Like Maggie Stiefvater’s Shiver, The Forest of Hands and Teeth proves that a romance-driven horror story can go beyond the romance and horror if it has memorable characters and simply beautiful prose.

That said, I’m taking a break from YA literature with fantastical elements. I am so saturated in this genre that I’ve started to get pruny, and it’s time for some fresh bathwater. I read a couple of middle-grade books last week, so maybe I’ll review one of those next.

Feed by M. T. Anderson

That’s the problem with literary fiction. It makes you feel.

And that’s what Feed did to me, and I actually sort of hate it for that. I don’t like sad stuff. I don’t like it when the dog dies, and I don’t like waves of hopelessness crashing into the beaches of my brain.

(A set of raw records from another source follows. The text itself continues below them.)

Simulation summary

[r²SCAN] hexagonal Mo8Pd4CN5 (0001) surface in P-6m2: surface energy γ = 1.43 J/m2
[r²SCAN] AlSiCN in Pmn21, (110) surface: surface energy γ = 2.47 J/m2
[r²SCAN] NaSr3CdAsS3 in R3m, (11-20) surface: surface energy γ = 0.78 J/m2
[r2SCAN+rVV10] Ta4SeS7 in P-3m1, (0001) surface: surface energy γ = 0.19 J/m2
[r²SCAN] orthorhombic Cs2SnS3 (112) surface in Cmcm: surface energy γ = 0.16 J/m2
[r²SCAN] tetragonal CuAu (111) surface in I4_1/amd: surface energy γ = 1.22 J/m2
[r2SCAN+rVV10] tetragonal SiAs2Te4 (120) surface in P4_2/m: surface energy γ = 0.14 J/m2
[r²SCAN] Cu6Zn7Al4Se8S8 in P1, (100) surface: surface energy γ = 0.49 J/m2
[r²SCAN] hexagonal BaPtAu4 (11-20) surface in P-6m2: surface energy γ = 0.95 J/m2
[r2SCAN+rVV10] orthorhombic MoCd7As16 (101) surface in I222: surface energy γ = 0.57 J/m2
[r2SCAN+rVV10] hexagonal AuHg2 (11-22) surface in P6_3/mmc (remark: perhaps lowered by a distortion): surface energy γ = 0.47 J/m2
[r²SCAN] ZrPdSb in Pnma, (101) surface: surface energy γ = 1.20 J/m2
[r²SCAN] Ag8CuMg15Ga7TiS32 in P1, (01-1) surface (remark: may be polar): surface energy γ = 0.60 J/m2
[r²SCAN] trigonal Li13GaNb14O28 (0001) surface in P-3 (remark: may be polar): surface energy γ = 0.86 J/m2
[r²SCAN] GeSi3O8 in Cc, (130) surface (remark: perhaps lowered by a distortion): surface energy γ = 2.10 J/m2
[r²SCAN] orthorhombic Tc3Co (201) surface in Pmmn: surface energy γ = 2.85 J/m2
[r²SCAN] monoclinic Cu16Mg8RuSi7Se24S8 (11-1) surface in Cm: surface energy γ = 0.53 J/m2
[r²SCAN] cubic MgIr8Ga7 (110) surface in Pm-3m: surface energy γ = 1.52 J/m2
[r²SCAN] monoclinic Tl9GaTi3O12 (001) surface in P2_1: surface energy γ = 0.11 J/m2
[r²SCAN] tetragonal CaPd6Ag (001) surface in P4/mmm: surface energy γ = 1.40 J/m2
[r²SCAN] monoclinic Mg2InIrTeO8 (111) surface in C2 (remark: may be polar): surface energy γ = 1.03 J/m2
[r²SCAN] tetragonal Ti2Fe2Os2AlSb (001) surface in P-4m2, NSP calculation: surface energy γ = 2.78 J/m2
[r²SCAN] monoclinic CuMg23Cd7InO32 (100) surface in Cm (remark: may be polar): surface energy γ = 1.23 J/m2
[r²SCAN] orthorhombic Ga10Si2O19 (010) surface in Cmc2_1 (remark: perhaps lowered by a distortion): surface energy γ = 0.90 J/m2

So, thanks a whole effing lot, M. T. Anderson. [Don’t worry, the dog doesn’t die. There is no dog, because Feed takes place on an earth where animals can’t even live anymore. All the dogs probably died way before the story begins.]

Okay, in all seriousness: Feed was amazingly written. I already heard literary agents praise its voice, so I was totally paying attention to that. I’m also really big on unique idioms and slang for unique worlds. Apparently Anderson is really big on this too, because in a couple of places the slang was nearly indecipherable. In fact, I’m still unsure of whether a “youch” girl is good-looking or just the opposite.

*vague spoiler alert*

But did it have to be so bleak? I mean, come on. There was like the barest note of positive at the end—the smallest straw of positive—so small I could barely grasp it—and the entire time I’m reading I’m quoting T. S. Eliot in my head (which you know is a bad sign):

“This is the way the world ends
This is the way the world ends
This is the way the world ends
Not with a bang but a whimper.”

Let me emphasize that my discomfort with this book is more about me than the book itself. As I said, the writing’s great, as is the story. It’s just my own preference is for something a little lighter that doesn’t have me reaching for the Prozac after the story ends.

The whole thing with the lesions: disgusting.

Funniest part: the beef farm. But I had to stop eating my breakfast while I read it.

Saddest bit: disposable table. Okay, that’s not really the saddest bit, but it was pretty sad. Just, the state of the world, that people not only dine on disposable dishes, but they throw their table away at the end of the meal.

Am I glad I read it? Yes. Will I buy the book to enjoy again? Not a chance. I prefer my happy endings, thank you.